Black, who received financial help from Guernsey FC president Steve Dewsnip and his company in order to make the trip to Brazil, had been set to play in the game last year, only to break his leg the month before.
"When I was getting back to fitness, his [Zico's] son - who arranges the event - kept in touch and invited me out again," he said.
"Maybe it was fate because it's the 10th anniversary of the game and his father's 60th this year and possibly his last ever kick of a ball in a game, and it's at the Maracana.
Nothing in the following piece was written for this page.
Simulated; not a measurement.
{"material": "amorphous Si₅₉Ta₂₈Al₁₃ oxynitride with 24% N", "family": "silicate, aluminate and oxynitride glasses", "design": {"Al": 13, "Mg": 0, "Sr": 0, "La": 0, "Y": 0, "Sc": 0, "Ta": 28, "Ti": 0, "nitrogen": 24}, "nominal_atomic_percent": {"Si": 20.68, "Ta": 9.81, "Al": 4.56, "O": 49.36, "N": 15.59}, "method": "One small cell of this glass, which a learned potential quenched from the melt. r²SCAN in the DFT code relaxed the atoms without spin, in a cell whose volume the potential had set, and HSE06 was run on the result. A gap lies between a cell's highest filled and lowest empty levels at Γ, so tail and defect states count. The formation energy is from the elements' crystals and O₂ and N₂ molecules, with no correction. The quench is many orders of magnitude faster than any real melt's, and the glass has no hydrogen or pores, so a deposited film may be denser or lighter. This composition may crystallise, unmix or lose nitrogen when it is really melted.", "check_against_measurements": "None of these values has been checked against measurements.", "atoms_in_the_cell": {"Al": 3, "N": 13, "O": 39, "Si": 17, "Ta": 8}, "shows_crystalline_order": false, "formation_energy_ev_per_atom": -2.393, "r2scan_gap_ev": 2.634, "hse06_gap_ev": 3.56, "relaxation": {"converged": true, "steps": 10, "energy_change_ev": -0.259, "largest_force_left_ev_per_angstrom": 0.015}, "structure_from_the_learned_potential": {"cubic_cell_side_angstrom": 10.453, "positions_angstrom": {"Al": [[0.258, 9.026, 6.623], [4.4, 3.501, 9.601], [9.108, 9.444, 1.884]], "N": [[8.367, 3.131, 0.768], [4.478, 1.397, 2.398], [1.075, 6.529, 0.146], [10.127, 8.274, 8.31], [10.131, 8.029, 5.189], [0.279, 3.652, 9.861], [1.772, 1.93, 1.593], [9.674, 8.198, 0.534], [10.16, 0.365, 6.674], [5.517, 2.678, 8.292], [8.01, 3.256, 8.531], [0.272, 3.061, 5.963], [6.327, 4.83, 2.474]], "O": [[2.319, 10.349, 3.354], [4.865, 7.749, 7.554], [3.662, 5.05, 3.322], [8.89, 5.537, 9.486], [8.028, 9.644, 5.465], [4.75, 6.281, 5.338], [2.564, 7.872, 8.834], [7.386, 7.227, 5.144], [3.026, 4.499, 9.116], [8.418, 1.776, 5.19], [0.204, 10.13, 2.09], [3.811, 10.131, 7.831], [4.103, 3.759, 1.13], [7.111, 1.035, 9.912], [5.737, 4.824, 9.594], [4.51, 6.331, 1.185], [9.199, 5.736, 1.667], [7.422, 0.749, 7.38], [2.34, 7.016, 4.615], [0.231, 1.672, 3.754], [1.373, 1.913, 8.238], [6.572, 5.072, 7.035], [8.404, 8.436, 3.087], [2.325, 1.214, 6.055], [9.762, 1.144, 10.241], [0.614, 7.142, 2.755], [1.985, 9.12, 6.355], [8.086, 0.395, 1.706], [9.006, 3.744, 3.774], [4.333, 10.216, 5.269], [1.543, 10.214, 10.01], [0.766, 5.355, 7.441], [4.619, 8.851, 9.988], [7.414, 7.557, 7.878], [5.062, 8.889, 2.471], [3.36, 2.031, 10.154], [7.12, 7.712, 0.183], [2.613, 4.634, 5.709], [0.299, 5.46, 4.818]], "Si": [[0.715, 6.98, 4.363], [3.456, 2.201, 1.35], [3.351, 5.742, 4.756], [6.965, 1.816, 8.495], [8.527, 0.522, 6.219], [10.357, 6.831, 1.365], [1.099, 0.813, 2.717], [0.878, 1.613, 6.724], [9.026, 3.864, 9.754], [8.298, 1.41, 0.502], [6.491, 4.112, 8.346], [3.948, 8.668, 8.498], [9.708, 2.58, 4.656], [1.0, 4.601, 5.998], [4.713, 4.966, 2.096], [8.53, 8.319, 4.673], [3.092, 10.272, 6.366]], "Ta": [[1.138, 1.698, 10.09], [1.339, 5.133, 9.236], [8.595, 7.391, 9.293], [5.433, 7.907, 0.895], [0.943, 8.458, 9.735], [8.086, 4.359, 2.268], [6.169, 6.809, 6.508], [4.174, 10.33, 3.386]]}}, "structure_relaxed_by_dft": {"cubic_cell_side_angstrom": 10.453, "positions_angstrom": {"Al": [[0.32, 9.055, 6.589], [4.383, 3.46, 9.557], [9.097, 9.476, 1.873]], "N": [[8.285, 3.162, 0.753], [4.432, 1.397, 2.463], [1.022, 6.53, 0.116], [10.115, 8.253, 8.271], [10.184, 8.085, 5.142], [0.219, 3.67, 9.897], [1.768, 1.891, 1.594], [9.651, 8.242, 0.497], [10.216, 0.387, 6.69], [5.499, 2.657, 8.24], [7.97, 3.24, 8.504], [0.349, 3.068, 5.944], [6.351, 4.747, 2.59]], "O": [[2.332, 10.304, 3.356], [4.845, 7.667, 7.566], [3.66, 4.998, 3.347], [8.806, 5.541, 9.432], [8.075, 9.684, 5.459], [4.78, 6.338, 5.275], [2.507, 7.837, 8.796], [7.457, 7.238, 5.181], [2.973, 4.473, 9.175], [8.446, 1.824, 5.267], [0.225, 10.106, 2.058], [3.854, 10.088, 7.866], [4.142, 3.736, 1.16], [7.062, 1.041, 9.926], [5.684, 4.816, 9.532], [4.573, 6.313, 1.288], [9.117, 5.803, 1.648], [7.464, 0.699, 7.421], [2.369, 7.048, 4.531], [0.225, 1.557, 3.815], [1.391, 2.001, 8.27], [6.574, 5.092, 7.013], [8.391, 8.466, 3.084], [2.38, 1.227, 6.113], [9.72, 1.187, 10.268], [0.58, 7.148, 2.723], [2.051, 9.122, 6.378], [8.077, 0.434, 1.737], [9.092, 3.693, 3.731], [4.369, 10.247, 5.286], [1.475, 10.222, 9.921], [0.751, 5.355, 7.441], [4.542, 8.75, 9.998], [7.399, 7.626, 7.879], [5.129, 8.93, 2.413], [3.377, 2.011, 10.176], [7.122, 7.708, 0.195], [2.643, 4.721, 5.747], [0.336, 5.493, 4.809]], "Si": [[0.741, 7.007, 4.327], [3.45, 2.201, 1.365], [3.366, 5.776, 4.739], [6.932, 1.785, 8.479], [8.571, 0.545, 6.254], [10.317, 6.856, 1.33], [1.1, 0.776, 2.722], [0.932, 1.641, 6.754], [8.97, 3.866, 9.722], [8.236, 1.434, 0.517], [6.451, 4.094, 8.31], [3.907, 8.593, 8.478], [9.752, 2.562, 4.673], [1.024, 4.63, 5.997], [4.758, 4.906, 2.162], [8.568, 8.358, 4.669], [3.152, 10.289, 6.398]], "Ta": [[1.102, 1.665, 10.105], [1.294, 5.105, 9.243], [8.552, 7.391, 9.274], [5.432, 7.888, 0.892], [0.893, 8.449, 9.693], [8.115, 4.356, 2.279], [6.173, 6.809, 6.479], [4.176, 10.312, 3.392]]}}, "run_times": ["a learned potential's quench at 7 K/ps in LAMMPS, 4 melts to a run, 4 runs (399 to 402 atoms): 3,149 to 3,782 s each on 4 vCPUs (AMD EPYC, Intel Xeon).", "a learned potential's quench of 6 small cells in LAMMPS (80 atoms): 224 s on 4 vCPUs (AMD EPYC).", "r²SCAN relaxation, 6 runs (80 atoms): 29 to 86 s each on 16 vCPUs (AMD EPYC, Intel Xeon).", "r²SCAN single point, 6 runs (80 atoms): 6 to 9 s each on 16 vCPUs (AMD EPYC, Intel Xeon).", "HSE06 single point, 6 runs (80 atoms): 13 to 34 s each on 16 vCPUs (AMD EPYC, Intel Xeon)."]}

So I said 'yes, I'm up for that' - I didn't take too much persuading, to be honest."
Black's side lost the match 7-3 but the midfielder did manage to score, exchanging passes with Chelsea's Lucas Piazon, who is on loan at Dutch side Vitesse, before beating the goalkeeper at the near post.
"It has to be the highlight of my career - how can you top that really?" he said.
"When it came to me I thought I'd just smash it and I caught it really sweetly.
"I just laughed with the centre-half [Juan, the former Brazil, Roma and Bayer Leverkusen defender] and he gave me a high-five. It's pretty surreal now I'm back in Guernsey."
The original Zico - now coaching in Qatar - was on the opposing team and Black said the old maestro was still impressive with the ball at his feet, even at the age of 60.
"He's still got great skill and he's still absolute quality on the ball - he doesn't run too much any more but his feet were unbelievable," said Black.
"The pace was fairly slow, with a few tricks thrown in as you can imagine and the young lads doing all the running. I started in central midfield and then ended up at centre-back.
"It was crazy - you were left with a six-on-two sometimes, but it was just that type of match."
For Black, the trip to Rio was all a far cry from some of his experiences in non-league football - including a tumultuous time at Kettering, where England legend Gascoigne was one of four managers he played under in just one season.
"It was surreal," he explained. "It felt like the whole country was looking at the club and cameras were there all the time, so for a while it was like being at a massive club.
"I was on a professional contract and I thought this was my chance to be playing in the Football League.
"I played a couple of games for Gazza and did OK but I think they were expecting me to set the world on fire. Then it all exploded with him and [owner] Imraan Ladak and got really nasty.
"Since then I've played for so many clubs, including in Spain and Australia - my aim was always to play in the Football League and I got so close but it never quite happened for me.
"But even 99% of professionals don't get to experience what I did in playing at the Maracana. Maybe if things had worked out differently I'd have played a few league games, but I wouldn't have had the life experience I've had or this opportunity in Brazil - and playing at Guernsey FC has been amazing."
The Green Lions have had two straight promotions since being formed in 2011 to help the island's best footballers play regularly against sides from the UK and improve the overall standard of football there.
Black kept up his goalscoring run with a free-kick in Guernsey's 11-0 win over Crawley Down Gatwick on New Year's Day, just three days after his appearance at the Maracana. This time it was in front of 752 spectators at Footes Lane.
"I've loved playing here," he said. "When we can get our best side out we're as good as anyone in this league and there's no reason we can't keep progressing."